Tuesday 9 June 2009

No substitute

Inimitable E8 6c, Styx Buttress, Glen Nevis

A couple of weeks ago I had a message on my phone from my friend Donald King of Abacus Mountaineering. Donald is always a psyched man and a very positive person to be around; training sessions with him in the ice factor are particularly hard on the abs from laughing too much.

Anyway, Donald was on about a new line in Glen Nevis he’d tried with the steely fingered Ewan of Glen Coe. “Way too hard for me buddy, but it might have your name on it?” the message said. Before I left for a festival in France last week I took a wander past it. A classic hard grit style route, 30 feet of F8a with a couple of wires just too low to feel useful as you slap your way into a rounded scoop, iron-crossed between distant sidepulls.

Last night, bleary eyed after the return trip from France, I rendezvoused with Kevin for a crack at it. We laughed as I abbed down it about how messed up it is that we might think “excellent, the protection is even worse than it looks”.

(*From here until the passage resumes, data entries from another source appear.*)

DFT results

rev-vdW-DF2 gives CF3 adsorbed on Co(0001) a closest C(ads)–Co(surf) contact of 1.95 angstrom and a largest F-C bond length inside the adsorbate of 1.39 angstrom. rev-vdW-DF2 predicts that Co(EtCp)2 adsorbed on Al/Co-terminated CoAl(110) precovered with 1.9 CH3CH(CH2)CH3 per nm² (lateral cell area: 1.6 nm²) (remark: the program warned about an electronic state) has a closest C(ads)–Co(surf) contact of 2.09 angstrom, a closest C(ads)–Al(surf) contact of 2.38 angstrom, a closest H(ads)–Co(surf) contact of 1.69 angstrom, a longest intra-adsorbate C-C bond length of 1.53 angstrom, a largest Co-C bond length inside the adsorbate of 2.31 angstrom and a length of the C–H bond in the adsorbed state of 1.19 angstrom. rev-vdW-DF2 gives CHNH adsorbed on Co/Si-terminated CoSi(100) a closest C(ads)–Co(surf) contact of 1.85 angstrom, a closest N(ads)–Si(surf) contact of 1.84 angstrom, a length of the C–H bond in the adsorbed state of 1.10 angstrom, a length of the C–N bond in the adsorbed state of 1.32 angstrom and a length of the N–H bond in the adsorbed state of 1.02 angstrom.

Simulation summary

When A15 Zr3Sn(100) (space group Pm-3n, No. 223) (half a layer of Zr termination above Zr2Sn) is calculated with r²SCAN, the surface energy is 1.6 J/m². We ran r²SCAN on Ba2CaC6O6N6(01-12) (space group R-3, No. 148) (O (out of BaO) termination above Ba (out of BaO) and C) and found that its surface energy is 0.7 J/m². When the (110) surface of Ag2HgI4 (space group I-4) (ending in half a plane of AgI2 over I) is calculated with r2SCAN+rVV10, the surface energy is 0.2 J/m². We ran r2SCAN+U+rVV10 on chromium pentafluoride(010) (space group Pbcm, No. 57) (half a layer of F termination above F) and found that its surface energy is 0.2 J/m². When CsSb(PO4)2(10-10) (space group P-3, No. 147) (O (out of PO2) termination above PO (out of PO2) and O) is calculated with r²SCAN, the surface energy is 0.6 J/m². When the (01-12) surface of Ca2Zr7O16 (space group R-3) (ending in O over O, O, Zr and Ca) is calculated with r²SCAN, the surface energy is 1.6 J/m². When the (010) surface of La3GaO6 (space group Cmc21) (ending in 2 O over O) is calculated with r²SCAN, the surface energy is 1.3 J/m². We ran r²SCAN on uranyl iodate(010) (space group P2_1/c, No. 14) (O termination above I) and found that its surface energy is 0.3 J/m².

DFT results

Ti–Ta–Lu–O glass (17.8 at.% Ti, 11.7 at.% Ta, 2.2 at.% Lu and 68.3 at.% O) / r2SCAN+rVV10 (remark: a learned potential made the glass) / average Lu Born effective charge Z*: 4.05 e / average O Born effective charge Z*: -2.53 e / average Ta Born effective charge Z*: 6.28 e / average Ti Born effective charge Z*: 5.03 e
Si–Al–Y–O glass (23.9 at.% Si, 7 at.% Al, 4.2 at.% Y and 64.8 at.% O) / r2SCAN+rVV10 (remark: a learned potential made the glass) / mass density: 2.772 g/cm³ / Young's modulus E: 81.664 GPa / mean number of nearest neighbours around a cation: 4.316 / average distance between bonded atoms: 1.778 Å / ΔEf: -3.101 eV atom⁻¹
amorphous Sn78Si22 oxide / r2SCAN+rVV10 (remark: a learned potential made the glass) / mass density: 5.62 g/cm³
amorphous Si51Mg28Y21 oxynitride with 28% N / DFT-r2SCAN (remark: a learned potential made the glass) / formation energy E_f: -2.563 eV atom⁻¹
GeAsS glass (atomic ratio Ge:As:S = 40:25:35) / r2SCAN with HSE06's shift (remark: a learned potential made the glass; this method failed a lab check: Tauc gap, between like materials) / calculated optical gap E_opt from Tauc extrapolation: 0.799 eV
glassy CoB (atomic ratio Co:B = 69:31) / DFT-r2SCAN (remark: a learned potential made the glass) / mass density: 8.045 g/cm³ / CN_avg: 11.87 / average distance between bonded atoms: 2.345 Å / ΔEf: -0.013 eV atom⁻¹
Ta–Si–Al–O glass (17.7 at.% Ta, 9.3 at.% Si, 4 at.% Al and 68.9 at.% O) / r2SCAN+rVV10 (remark: a learned potential made the glass) / mass density: 5.237 g/cm³ / Young's modulus E: 71.456 GPa / mean number of nearest neighbours around a cation: 4.757 / average distance between bonded atoms: 1.831 Å / ΔEf: -3.006 eV atom⁻¹
amorphous Hf50Lu30La12Si8 oxide / r2SCAN+rVV10 (remark: a learned potential made the glass) / Cahill minimum lattice thermal conductivity at 300 K: 0.86 W/m·K / κ_min (Cahill-Pohl, high-T limit): 0.95 W/m·K / longitudinal acoustic (LA) sound velocity vLA: 4.66 km s⁻¹ / shear sound velocity: 2.44 km s⁻¹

After some tries the moves came together, but I was a bit tired after an hour or so on it and we hung around, slowly being eaten by the midge as the cool wind dropped and was replaced by midgy warm, still humidity. Just what you need for a solid E8 lead.

I was about to sack it off but on the way back from a wash in the river to get rid of the nasty anti midge cream (together with creamed midges), the wind suddenly reappeared for a moment. All I needed was ten minutes of breeze. 

I threw my harness on, swallowed hard and launched up past the RPs with dilated pupils and Roosevelt’s quote “The only thing we have to fear, is fear itself" ringing in my ears.

That was all fine until I got to the crux move, Feet not quite right on the smears, hands not quite right on the crimps, bum sagging and the realisation that I’m probably looking at a broken leg in three seconds time.

There is no substitute for this feeling. Real consequences, right now, no chance to think about them, only to react instantly to your last second of chance to save yourself. This brings out the best in ability, in creativeness, in excitement and in satisfaction. I threw for the hold and arced back, sure I was falling off. Kev was turning to run. In that split second I was able to think and understand what this meant and that I had to dig deeper. So I did. 

That last bit is the crucial bit for me - If it wasn’t for the real consequences, I would have fallen. The real danger was essential to the experience. There is no substitute.


  1. Anonymous10 June, 2009

    Cool, my hands are sweaty. Youve given me the extra few percent to go for my route.

  2. Anonymous15 June, 2009

    Hey Dave, nice one on the route... Is it the blunt rib thing that stops dead then up and right across a blank bit into Ressurection?
    I had a try at that about 15 years ago... no wonder I found it mental hard!!